======== Passage provided

Don’t be shocked or disappointed at the title of this posting. It is only the name given to one of the many breakfasts on offer on the menu at what is becoming my “local”, the Café Fatal.

I was recently asked why I always go to this particular café when I now live in the city and the world could be my oyster. My answer is that it is almost like an extension to my living room, at just 188 paces away (see my blog 26th December 2008) on the corner of the next street. I counted the paces again tonight as I was quite sure that there would be more. The temperature is down to as much as twenty below zero at night and the few hours of sunshine during the day are not enough for the weak rays to have any affect on the compacted snow and ice. My footsteps were therefore somewhat tentative and, I assumed, shorter than usual as I avoided slipping over. I was sure that I would take more steps but I was wrong, 188 it remains.

Another advantage of this extension to my flat is that the nearness makes it unnecessary to don the many layers of clothes that I would need to venture further afield, to another very nice café at least ten minutes’ walk away. The route to the Café Fatal is not long enough to get cold but just far enough to feel the tingliness of the bitter night air on my face. It is near enough that at nine in the evening I can decide to grab just my long winter coat and scarf and go for a drink or even a meal and see a bit of the world.

New bits in between

It is a entirely new experience for me to go out alone to a café or a restaurant to eat a meal. During my days in Budapest I got quite used to café life, to sitting on the street with a newspaper or a sketch-book, with a coffee or a hot chocolate, but to go to a restaurant to eat, even with company, has never been one of my favourite “bits in between”. Since living in the city this has changed and I gave it a go for the third time this evening.

There is always a real mixture of characters in the restaurant, which I really enjoy as it means that I have some interesting faces to draw. There are young, old and middle-aged, and I suppose that last one is the group to which I now belong! There are groups of friends, there are couples and there are several people like me, alone with a glass of wine and a book. This evening I had actually got Barnklau’s Unfug on the table beside my notes and sketch-book and I was about to search for some more interesting snippets for “Conductive Upbringing Part Two” but, as often happens, my attention was caught by something else, this time the menu.

================

Problems to solve »
1. List every specific drink mentioned in the café blog post.
2. Use the café blog post to answer these:
(a) How many paces away is the Café Fatal?
(b) In which city did the writer get used to café life?
(c) What caught the writer's attention this evening when about to search for more snippets?

======== Data shown

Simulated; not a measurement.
{"material": "amorphous Hf₀.₉Er₀.₁O₁.₉₅ on GaN", "family": "amorphous insulators on GaN and silicon carbide", "design": {"channel": "GaN", "host": "Hf", "guest": "Er", "share": 0.1, "nitrogen": 0}, "what": "one periodic stack of amorphous Hf₀.₉Er₀.₁O₁.₉₅ and GaN(0001), with two interfaces", "formula": "Er4Ga120Hf32H18N120O79", "method": "Quenched from the melt with the learned potential PET-MAD, and partly relaxed in r²SCAN (our DFT code) with the channel's inner planes held. The barriers use this stack's line-up, HSE06 edges for the channel, and dielectric-dependent PBE0 edges for the vibrating glass. The channel is two mirrored halves, whose backs are capped with hydrogen and face each other across a gap.", "check_against_measurements": {"summary": "Barriers for holes were compared with 18 photoemission values from three groups, mostly of simple oxides on GaN. A change of insulator within one group's values was 0.63 eV off, against 1.03 eV for predicting no change, but among the metal oxides alone it was hardly better than predicting no change. Barriers for electrons failed the same check (1.6 eV off, no better than no change), and oxynitrides, the interface's own dipole and the other properties are unchecked.", "properties": {"barrier for holes": {"bar": "missed, with an error in a change of 0.63 eV, where 0.5 was allowed and predicting no change gives 1.03", "least_change_taken_as_resolved": "0.65 eV"}}, "failed": {"barrier for electrons": "an error in a change of 1.63 eV, against a bar of 0.50 and 1.60 for predicting no change"}}, "known_limit": "Against 12 measured cases on GaN and SiC, ten of this method's conduction edges were within about 0.8 eV, as often high as low. MgO's was about 3 eV too low, and that of an oxide of Al and Ti 1.5 eV too high. So a change in the barrier for electrons between insulators was no better than predicting none. Where our DFT code holds a lanthanide's 4f shell in the core, it uses pslibrary's PAW files with an added f projector. That projector was set by agreement with VASP, so a repeat in VASP isn't wholly independent.", "caveats": ["The learned potential treated Er as Y. DFT has Er with its 4f shell in the core, so the edges leave out any 4f levels.", "By our own rule, a cell is partly crystallised if its cations' strongest Bragg peak is over half a perfect crystal's. Glassy ones have 0.15 to 0.4 of it, and some lie between.", "The hybrid's gaps of these glasses can miss those of real films by about 2 eV either way. Silica's is 9.9 eV against a measured 8.9 (Afanas'ev and Stesmans, 2000), and MgO's barriers on GaN are 2.3 eV for holes and 0.1 for electrons, against a measured 1.2 and 2.8 (Supardan and colleagues, 2019)."], "against_photoemission": "This very pair wasn't compared. In the check's HfO₂ on GaN, the barrier for holes is 0.31 eV above the median of 2 series of measurements (whose values span 1.3 eV). This design may miss by another amount.", "quench_ps": 13.8, "partly_crystallised": false, "strongest_bragg_peak_of_the_cations": 0.34, "barriers_ev": {"electrons": 1.932, "holes": 0.992}, "r2scan_gap_at_one_k_point_ev": 2.268, "largest_force_left_ev_angstrom": 0.057, "structure_from_learned_potential": {"lattice_angstrom": [[9.567, 5.524, 0.0], [-9.567, 5.524, 0.0], [0.0, 0.0, 44.652]], "sites_fractional": [["Ga", 0.0005, 0.4992, 0.6285], ["Ga", 0.1629, 0.8297, 0.6269], ["Ga", 0.999, 0.0019, 0.6297], ["Ga", 0.1647, 0.334, 0.6288], ["Ga", 0.3334, 0.6683, 0.6289], ["Ga", 0.3339, 0.1647, 0.6268], ["Ga", 0.4997, 0.5001, 0.6288], ["Ga", 0.662, 0.8311, 0.6278], ["Ga", 0.5019, 0.9988, 0.6284], ["Ga", 0.6687, 0.3327, 0.6294], ["Ga", 0.8313, 0.6682, 0.6273], ["Ga", 0.8328, 0.1649, 0.6278], ["N", 0.1669, 0.6654, 0.6134], ["N", 0.3349, 0.9983, 0.6138], ["N", 0.1667, 0.1669, 0.615], ["N", 0.3321, 0.5, 0.6148], ["N", 0.4979, 0.833, 0.6138], ["N", 0.502, 0.3328, 0.6142], ["N", 0.6622, 0.6657, 0.6133], ["N", 0.8311, 0.9977, 0.6141], ["N", 0.6665, 0.166, 0.6144], ["N", 0.8328, 0.5, 0.6149], ["N", 0.9997, 0.8368, 0.6138], ["N", 0.9975, 0.3306, 0.6135], ["Ga", 0.167, 0.6663, 0.5701], ["Ga", 0.3339, 0.9996, 0.5701], ["Ga", 0.1662, 0.1665, 0.5706], ["Ga", 0.3333, 0.5001, 0.5707], ["Ga", 0.4995, 0.8331, 0.5701], ["Ga", 0.5008, 0.3337, 0.5704], ["Ga", 0.6657, 0.6664, 0.57], ["Ga", 0.8332, 0.9996, 0.5704], ["Ga", 0.6666, 0.1667, 0.5704], ["Ga", 0.8333, 0.4998, 0.5706], ["Ga", 0.0001, 0.8343, 0.5702], ["Ga", 0.9998, 0.3331, 0.5702], ["N", 0.0, 0.5, 0.5559], ["N", 0.1667, 0.8333, 0.5559], ["N", 0.0, 0.0, 0.5559], ["N", 0.1667, 0.3333, 0.5559], ["N", 0.3333, 0.6667, 0.5559], ["N", 0.3333, 0.1667, 0.5559], ["N", 0.5, 0.5, 0.5559], ["N", 0.6667, 0.8333, 0.5559], ["N", 0.5, 0.0, 0.5559], ["N", 0.6667, 0.3333, 0.5559], ["N", 0.8333, 0.6667, 0.5559], ["N", 0.8333, 0.1667, 0.5559], ["Ga", 0.0, 0.5, 0.512], ["Ga", 0.1667, 0.8333, 0.512], ["Ga", 0.0, 0.0, 0.512], ["Ga",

================

Answers by item number »
1.
- coffee
- hot chocolate
- wine

2.
(a) 188 paces
(b) Budapest
(c) The menu